Given the listing below, write out exactly the lines starting with the line that has "gas-phase DEA channel HfCl(OH)2" and going on through the line that has "gas-phase dissociative electron attachment e⁻ + Rh(CNMe)", both kept.

-- SUPPLIED DATA --
Content starts

DFT results

compound  case  theory  remark  minimum energy thermochemically required for the reaction at 0 K [eV]
gas-phase dissociative electron attachment e⁻ + Si(nPr)F3 → Si(nPr)F2⁻ + F  -  PBE0-D3(BJ)//ωB97X-D3(BJ)  not checked against measurements  5.27
gas-phase DEA channel Al(SiH3)Cl + e⁻ → AlCl⁻ + SiH3  -  ωB97M-V//ωB97X-D3(BJ)  not checked against measurements  0.86
gas-phase dissociative ionization e⁻ + GaH(NMe2)2 → GaH(NMe2)⁺ + NMe2 + 2 e⁻  -  ωB97M-V//ωB97X-D3(BJ)  not checked against measurements  9.72
electron-impact ion-pair formation from gas-phase CH2Cl2 giving CH2Cl⁺ and Cl⁻  -  CCSD(T)//ωB97X-D3(BJ)  not checked against measurements  8.49
gas-phase DEA channel HfCl(OH)2 + e⁻ → HfCl(OH)⁻ + OH  -  B2GP-PLYP-D3(BJ)//ωB97X-D3(BJ)  not checked against measurements  4.82
gas-phase dissociative ionization e⁻ + Ta(NtBu)(NEt2)2 → Ta(NtBu)(NEt2)⁺ (rearranged) + NEt2 + 2 e⁻  -  B2GP-PLYP-D3(BJ)//ωB97X-D3(BJ)  not checked against measurements  9.65
gas-phase dissociative electron attachment e⁻ + Rh(CNMe) → Rh⁻ + CNMe  CNMe: methyl isocyanide  B2GP-PLYP-D3(BJ)//ωB97X-D3(BJ)  not checked against measurements; an atom's spin-orbit lowering may be too small  1.34
gas-phase dissociative ionization e⁻ + CuCp(PF3) → CuCp + PF3⁺ + 2 e⁻  -  r2SCAN-D4//ωB97X-D3(BJ)  not checked against measurements  13.42
dissociative electron ionisation of an isolated IrHF3 molecule giving neutral IrF3, H⁺ and 2 outgoing electrons  -  B2GP-PLYP-D3(BJ)//ωB97X-D3(BJ)  not checked against measurements  16.03
gas-phase dissociative ionization e⁻ + Zn(OH)(Me-amd) → Zn(OH) + Me-amd⁺ (rearranged) + 2 e⁻  Me-amd: N,N'-dimethylacetamidinato  PBE0-D3(BJ)//ωB97X-D3(BJ)  not checked against measurements  11.70
F-loss channel forming CHF2CHCF3⁻ in DEA to gaseous CF3CHFCHF2  parent molecule: 1,1,1,2,3,3-hexafluoropropane  B2GP-PLYP-D3(BJ)//ωB97X-D3(BJ)  not checked against measurements  2.22
electron-impact ion-pair formation from gas-phase ReO2(OH) giving ReO(OH)⁺ and O⁻  -  ωB97M-V//ωB97X-D3(BJ)  not checked against measurements  13.84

Computed values

ordered Ba<sub>0.75</sub>Sr<sub>0.25</sub>IBr (space group Pm, #6); hybrid DFT (HSE06) (remark: doubtful: it includes the strain energy of another functional's geometry); enthalpy of mixing ΔH<sub>mix</sub> from the Pnma end members BaIBr and SrIBr 3.201 meV atom⁻¹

Computed values

* As1 Ir1 Te1 (P213): r2SCAN+rVV10 E_f -0.5 eV/atom
* La2ReN3 (Immm): DFT (r2SCAN) E_f -1.2 eV/atom
* Cs1 Cu2 Nb1 Se4 (Ama2): r2SCAN+rVV10 E_f -0.9 eV/atom
* Suzuki phase Li6MgF8: DFT (r2SCAN) E_f -3.3 eV/atom
* Au2 Ge2 Y1 (I4/mmm): DFT (r2SCAN) E_f -0.5 eV/atom
* Cs1 F5 Pd2 (Imma): r2SCAN+rVV10 E_f -1.9 eV/atom
* Al2 As1 P1 (I-42d): r2SCANh E_f -0.7 eV/atom
* Cs4SnO4 (C2/c): DFT-PBE E_f -1.4 eV/atom
* TlSO3F (P21/m): rev-vdW-DF2 E_f -1.5 eV/atom
* Mg5(OH)10·18H2O (P1): r2SCAN+rVV10 E_f -1.3 eV/atom
* Ag1 I6 Nb1 (P-31c): r2SCAN+rVV10 E_f -0.4 eV/atom
* Ga1 Lu2 Ni2 (Immm): DFT (r2SCAN) E_f -0.6 eV/atom
* Mn1 Te5 Zn4 (I-4): r2SCAN+rVV10 E_f -0.5 eV/atom
* Li2Pd (P6/mmm): DFT (r2SCAN) E_f -0.3 eV/atom
* Cu1 O2 Zn1 (C2/m): DFT (r2SCAN) E_f -1.1 eV/atom
* Fe1 Mo1 O7 V1 (R3): DFT (r2SCAN) E_f -2.1 eV/atom
* Sr5Fe6O18 (R3m): DFT (r2SCAN) E_f -2.0 eV/atom
* Sr2FeO3I (I4mm): r2SCAN+U+rVV10 E_f -2.4 eV/atom
* CoO(OH) (Pmn21): DFT (r2SCAN) E_f -1.2 eV/atom
* Co1 F6 Zr1 (R-3m): r2SCAN+U E_f -3.4 eV/atom
* Si2O3(SO4) (P41212): hybrid DFT (HSE06) E_f -2.2 eV/atom
* La1 Mg2 Zn4 (P4/nmm): DFT (r2SCAN) E_f -0.3 eV/atom
* Fe3 Mn3 P4 Sc1 (P-6m2): DFT (r2SCAN) E_f -0.7 eV/atom
* Al1 Ga1 Li2 O4 (C2/m): DFT (r2SCAN) E_f -2.6 eV/atom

Within r2SCAN, Al3CoTi4 (Cm, monoclinic) is found to have a calculated band gap of 0.0 eV.
Within MS-PBEl, a (100)-oriented surface of Pd7Pt3 (C2/m, monoclinic) (13.7 Å slab) is found to have a calculated band gap of 0.0 eV.
A (100)-oriented surface of BaCoSi (P4/nmm, tetragonal) (5.8 Å slab) was studied in r2SCAN+rVV10, where its calculated band gap equals 0.0 eV.
A (110)-oriented surface of FePt4 (I4/m, tetragonal) (4.3 Å slab) was studied in HSE06, where its calculated band gap equals 0.0 eV.
Within sX-LDA, a (11-20)-oriented surface of C3SiTiW (P3m1, trigonal) (9.5 Å slab) is found to have a calculated band gap of 0.0 eV.
Within PBEsol, the (11-20) surface of MgTlO6I (P312) (5.2 Å film) is found to have a calculated band gap of 1.2 eV.
Bi3Se3O (P63/m) was studied in HSE06, where its calculated band gap equals 0.0 eV.
Within GW (G0W0 from r2SCAN), an atomically thin sheet of BiGeScTe4 (R3m, rhombohedral) (layer count 1) is found to have a calculated band gap of 1.5 eV.
Within HSE06, NiPt2TiZr2 (P21/m, monoclinic) is found to have a calculated band gap of 0.0 eV.
Within PBEsol, a (100)-oriented surface of AsCr2 (P4/nmm, tetragonal) (7.0 Å slab) is found to have a calculated band gap of 0.0 eV.
Au2Sn2Sr (P21/m, monoclinic) was studied in HSE06, where its calculated band gap equals 0.0 eV.
A (010)-oriented surface of Pb3S2Te3Zn2 (Cm, monoclinic) (4.1 Å slab) was studied in r2SCAN+rVV10, where its calculated band gap equals 1.9 eV.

Sc4As2PSe (space group P4/mmm) by MS2 => calculated band gap 0.00 eV
GaSeS (space group No. 1), V_S[0] center (3-fold site), 36-atom cell, chemical potentials of the pure elements by PET-MAD-S 1.6+D3(BJ) (machine-learned potential) => defect formation energy 2.87 eV
Nb9Mo7 (space group Pm-3m), V substituting for Nb (next to 7 Mo and 1 Nb), 1 in 18 by DFT (r2SCAN) => density of states within about 0.4 eV of the Fermi level 0.764 states/eV per atom
BaLaO (space group P4/nmm), neutral La-on-Ba antisite, 24-atom cell by DFT-PBEsol (remark: doubtful: it relaxed to a cell whose proportions differ from the given one's by over 8%) => density of states within about 0.4 eV of the Fermi level 1.295 states/eV per atom
(10-10)-oriented Al2GaScO6 surface (space group No. 164), t_film = 5.4 Å by DFT-PBEsol => ionization energy 6.44 eV
(100)-oriented AlIn2N3 surface (space group No. 119), t_film = 5.1 Å by hybrid DFT (HSE06) => ionization energy 5.56 eV
Au2Ti (space group No. 139) by vdW-DF2 => density of states within about 0.4 eV of the Fermi level 0.696 states/eV per atom, spin polarisation near the Fermi level 26.44 %, largest spin moment on one atom 0.323 μB
Ga2TiMg (space group No. 123), V_Ti[0] center, supercell of 32 atoms by DFT-PBEsol => density of states within about 0.4 eV of the Fermi level 0.424 states/eV per atom
ScSe2, Ti_Sc center in a sheet, 1-in-12 replacement by SevenNet-l3i5 (machine-learned potential) => substitution energy 0.91 eV
(100)-oriented Al2BaGe2 surface (space group No. 139), t_film = 8.5 Å by DFT (LDA) (remark: doubtful: it includes the strain energy of another functional's geometry) => surface energy 0.88 J/m2
(110)-oriented In3As2Sb surface (space group No. 36), t_film = 8.6 Å by HISS => ionization energy 5.53 eV
Ag8Pt (space group No. 139) by DFT (r2SCAN) => lattice constant a 8.648 Å, lattice constant c 4.084 Å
DFT results

At the PET-OMAD-S (machine-learned potential) level, orthorhombic AlTlPAs (Pmm2) shows a frequency of the lowest Γ-point optical mode (negative values denote imaginary frequencies) of 59.42 cm⁻¹.
At the SevenNet-l3i5 (machine-learned potential) level, orthorhombic Co3FeB2 (Fmm2) shows a frequency of the lowest Γ-point optical mode (negative values denote imaginary frequencies) of 65.25 cm⁻¹.
According to PBE, LuYSc2O6 (P4/mmm) has a frequency of the lowest Γ-point optical mode (negative values denote imaginary frequencies) of -223.1 cm⁻¹.
At the LDA level, tetragonal CaBaF2Cl2 (P4mm) shows a frequency of the lowest Γ-point optical mode (negative values denote imaginary frequencies) of 104.9 cm⁻¹, an average electronic part of the relative permittivity of 3.229, a directionally averaged long-wavelength refractive index of 1.797 and an optical anisotropy Δn (n_e − n_o) of -0.019.
At the PET-MAD-S 1.6 (machine-learned potential) level, rhombohedral Tl3AsSe3 (thallium arsenic selenide) (R3m) shows a frequency of the lowest Γ-point optical mode (negative values denote imaginary frequencies) of 25.51 cm⁻¹.
According to PET-MAD-S 1.6 (machine-learned potential), rhombohedral germanium(II) telluride (under uniaxial strain of +0.5% in the [11-20] direction) has a frequency of the lowest Γ-point optical mode (negative values denote imaginary frequencies) of 109.0 cm⁻¹.
At the PET-OMat-S (machine-learned potential) level, Y2PdCdSn4 (P4/mmm) shows a frequency of the lowest Γ-point optical mode (negative values denote imaginary frequencies) of 45.85 cm⁻¹.
At the PET-MAD-S 1.6 (machine-learned potential) level, trigonal Cd2MgSeTe2 (P3m1) shows a frequency of the lowest Γ-point optical mode (negative values denote imaginary frequencies) of 27.06 cm⁻¹.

Computed values

[DFT (PBEsol)] Hg3Se5TeZn3 in P31m: density = 6.903 g/cm³, mean distance to the nearest neighbour = 2.518 Å, lattice constant a = 7.272 Å, lattice constant c = 6.936 Å, mean distance from Se to its 4 nearest neighbours = 2.564 Å, mean distance from Te to its 4 nearest neighbours = 2.690 Å
[DFT (PBEsol)] ordered Al1.5Ga0.5O3 in Pm: density = 4.386 g/cm³, mean distance to the nearest neighbour = 1.875 Å, lattice constant a = 5.286 Å, lattice constant b = 3.043 Å, lattice constant c = 6.068 Å, β of the conventional cell = 106.9 °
First-principles data

With r2SCAN, we obtain for Cd2AsBr [I-42d] a calculated Eg of 0.96 eV. Calculations on Ti2Ge (titanium germanide) [I4/mcm] with r²SCAN+rVV10 yield a magnetization M of 0.00 μB per atom.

DFT results

Ag2CuSbS4 (space group I-42m, no. 121) by r2SCAN => bulk modulus divided by modulus of rigidity 3.47, longitudinal sound velocity 4.16 km/s, transverse speed of sound 1.90 km/s, average elastic wave velocity v_m 2.14 km/s, T_D 226 K, theoretical minimum κ_L 0.56 W/(m·K)
SbNS (space group P21/c, no. 14) by r²SCAN+rVV10 => minimum N–N interatomic distance 1.09 Å, nearest-neighbour bond length d(Sb–S) 2.43 Å
tungsten telluride WTe2 (space group P-6m2, no. 187) by r²SCAN shifted to the HSE06 gap + SOC => refractive index extrapolated to infinite wavelength 3.76, electronic contribution to the dielectric constant 14.1, index of refraction at 589 nm 4.25, long-wavelength Δn 0.849, birefringence Δn at 589 nm 0.774, optical absorption edge at 1 μm⁻¹ (direct transitions only) 1.09 eV
Ba-Au-In compound BaAu5In2 (space group Immm, no. 71) by r2SCAN => L* value 86, redness (a*) -3, b* value 2, metric chroma C*_ab 3
Ca-Ag-Ga compound CaAgGa3 (space group Cmcm, no. 63) by r2SCAN => λ at the reflectance dip 460 nm, reflectance at the dip 54 %
Sc8P3Se4 (space group C2/m, no. 12) by r2SCAN => Sc 3d orbital occupancy per atom 1.9, mean energy of the filled scandium 3d states measured from the Fermi level -2.94 eV, P 3p orbital occupancy per atom 4.1, mean energy of the filled phosphorus 3p states measured from the Fermi level -3.44 eV, Se 4p orbital occupancy per atom 4.7, mean energy of the filled selenium 4p states measured from the Fermi level -5.06 eV
Cu-Al compound Cu5Al2 (space group Cccm, no. 66) by r2SCAN => λ at the reflectance dip 420 nm, reflectance at the dip 44 %
Nb-Mn-Ru compound Nb3MnRu4 (space group Pmmm, no. 47) by r2SCAN => C44 98.9 GPa, C55 101 GPa, C66 97.5 GPa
DFT results

[r2SCAN] ordered PtS0.75Se0.75Te0.5 (Pm): computed band gap = 0.00 eV
[HSE06@PBE] GaAlSb2 (R3m): computed band gap = 1.07 eV
[HSE06] ScInO3 (Cm): computed band gap = 3.78 eV
[r²SCANh] ordered PbHf0.5Ti0.5O3 (P4mm), ε_biax = +0.75% in the (100) plane: computed band gap = 3.52 eV
[HSE06@PBE] β-SbO2 (C2/c), -3% uniaxial strain along [100] (remark: doubtful: the step to a band edge, which was taken from another method's bands, may not hold here): computed band gap = 3.43 eV [experiment: unstrained SbO2 (Pna21): band gap = 3.26 eV (powder, UV-vis absorption at room temperature)]
[HSE06@PBE] ordered Ge0.5Si0.5O2 (C222_1), -1% strain applied along the [001] axis: computed band gap = 6.31 eV
[HSE06@PBE] SrZnO2 (P3m1), at 0.5 GPa: computed band gap = 2.72 eV [experiment: SrZnO2 (Pnma): band gap = 3.95 eV (nanostructure, optical absorption edge)]
[HSE06] ordered Na0.5Li2.5Bi (P3m1): computed band gap = 1.00 eV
First-principles data

[rev-vdW-DF2//r2SCAN+rVV10] AlMe3 adsorbed on hydroxylated hexagonal La2O3(0001), with 10.0 OH per nm², molecularly adsorbed at 0.83 per nm² (remark: not checked against measurements; one of several forms of this termination; counts from the monomer, though the vapour can be largely dimers; the surface is metastable, as it has a lower form; a bond of the surface opens): adsorption energy (negative if bound) = -1.90 eV
[HSE06-D3//r2SCAN+rVV10] acetylacetone (enol) adsorbed on α-cristobalite SiO2(101) with 4.9 single silanols per nm², coverage 0.61 per nm², intact (remark: the same calculation in r2SCAN+rVV10 missed its lab check): adsorption energy (negative if bound) = -1.06 eV
[r2SCAN+rVV10] ZnEt2 adsorbed on hydroxylated β-Ga2O3(010), with 5.8 terminal OH and 5.8 bridging OH per nm², molecularly adsorbed at 0.73 per nm² (remark: not checked against measurements): adsorption energy (negative if bound) = -1.01 eV
[optB88-vdW//rev-vdW-DF2] Ni(CO)4 adsorbed on Al/Ni-terminated NiAl(110) precovered with 3.2 CH3 per nm², 0.94 nm² cell (remark: the same calculation in rev-vdW-DF2 missed its lab check on clean surfaces; it may split as it lands): adsorption energy (negative if bound) = -1.80 eV
[vdW-DF2] MoCl5 adsorbed on the clean Ru(0001) surface, molecularly adsorbed at 0.99 per nm² (remark: the same calculation in r2SCAN+rVV10 missed its lab check): adsorption energy (negative if bound) = -3.75 eV
[RPBE-D3//r2SCAN+rVV10] AlMeCl2 adsorbed on bare monoclinic ZrO2(-111), molecularly adsorbed at 0.75 per nm² (remark: not checked against measurements; counts from the monomer, though the vapour can be largely dimers): adsorption energy (negative if bound) = -2.70 eV
[r2SCAN+rVV10] N2O on amorphous Al2O3 with fluorine at 7.2 per nm², molecularly adsorbed at 0.90 per nm² (remark: not checked against measurements; one small patch, and a learned potential made the glass; the surface is metastable, as it has a lower form): adsorption energy (negative if bound) = -0.60 eV
[RPBE//rev-vdW-DF2] AlH2(CH3) adsorbed on the Al-terminated RuAl(100) surface (remark: the same calculation in rev-vdW-DF2 missed its lab check): adsorption energy (negative if bound) = -1.92 eV, formation energy (against Al(s), CH4(g) and H2(g)) = -0.37 eV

First-principles data

Q: What does hybrid DFT (HSE06) give for SScSe [P-1] (remark: doubtful)?
A: The effective mass of electrons is 0.54 m_0.

Q: What does DFT (PBEsol) give for CrTe5 [Cmmm]?
A: The density of electronic states g(E) within roughly 0.2 eV on either side of the Fermi level is 0.374 states/eV per atom, the spin polarisation of the electronic states near the Fermi level is 12.93 %, the highest spin magnetic moment among all atomic sites is 3.329 μB and the orbital magnetic moment μ_L of the most magnetic species is 0.008 μB.

Task: estimate the HSE12 result for As3FeO7 [C2221] (remark: not the ground state).
Answer: net magnetization 0.09 μ_B/atom

Q: What does DFT (r2SCAN) give for Ga7N3As3Sb [Imm2] (+2% uniaxial strain along [100])?
A: The longitudinal stress in uniaxial tension (+) or compression (−) is 1.350 GPa.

[r2SCAN meta-GGA] copper nickel zinc germanide CuNiZn2Ge in P2/c, superlattice with 2/2 periodicity: ΔH_f = -0.12 eV/atom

(01-12)-oriented OsMg2Sc3 surface [P-3m1] / r²SCAN / surface energy per unit area: 1.2 J/m2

Simulation summary

- tetragonal Nd₂MnIr₄As₃ (space group P4̄m2): SevenNet-l3i5 (machine-learned potential) (remark: doubtful: it relaxed to a cell whose proportions differ from the given one's by over 8%) E_f -0.7 eV atom⁻¹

Calculated properties

Ti2Si3C5 in P3m1, -0.5% uniaxial strain parallel to [0001] | DFT-PBE (remark: doubtful: it includes the strain energy of another functional's geometry) | E_strain 1.145 meV atom⁻¹
ZrPtGe2 in Pmn21 | DFT-PBE | a 4.108 Å | b-axis lattice constant 6.275 Å | c-axis lattice parameter 5.608 Å | D_calc 9.915 g/cm3 | average nearest-neighbor distance 2.612 Å | shortest Ge–neighbor distance in the first coordination shell 2.553 Å
Zn2C in Fm-3m | DFT-PBEsol | longitudinal sound velocity v_l (polycrystalline) 6.127 km/s | transverse sound velocity v_t of the polycrystalline aggregate 3.474 km/s | θ_D from elastic constants 513.4 K
Sr2ZrTiO6 in P4mm | DFT-PBE | enthalpy of formation -3.17 eV atom⁻¹
CuIn2Sn2 in C2/c, under biaxial strain of -0.5% in the (100) plane | SevenNet-l3i5 (machine-learned potential) | mean atomic volume 24.2 Å³/atom
Bi4SeTe5, two-dimensional crystal | HSE06@PBE | calculated E_g^dir 1.721 eV
FeAl in Pm-3m | HSEsol | net spin moment 0.41 μB/atom
InAs in P63/mmc | DFT-PBEsol | bulk modulus B_0 70 GPa; vs measured: InAs (zincblende, F-43m): bulk modulus = 57.9 GPa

Content ends

-- THE ANSWER --
gas-phase DEA channel HfCl(OH)2 + e⁻ → HfCl(OH)⁻ + OH  -  B2GP-PLYP-D3(BJ)//ωB97X-D3(BJ)  not checked against measurements  4.82
gas-phase dissociative ionization e⁻ + Ta(NtBu)(NEt2)2 → Ta(NtBu)(NEt2)⁺ (rearranged) + NEt2 + 2 e⁻  -  B2GP-PLYP-D3(BJ)//ωB97X-D3(BJ)  not checked against measurements  9.65
gas-phase dissociative electron attachment e⁻ + Rh(CNMe) → Rh⁻ + CNMe  CNMe: methyl isocyanide  B2GP-PLYP-D3(BJ)//ωB97X-D3(BJ)  not checked against measurements; an atom's spin-orbit lowering may be too small  1.34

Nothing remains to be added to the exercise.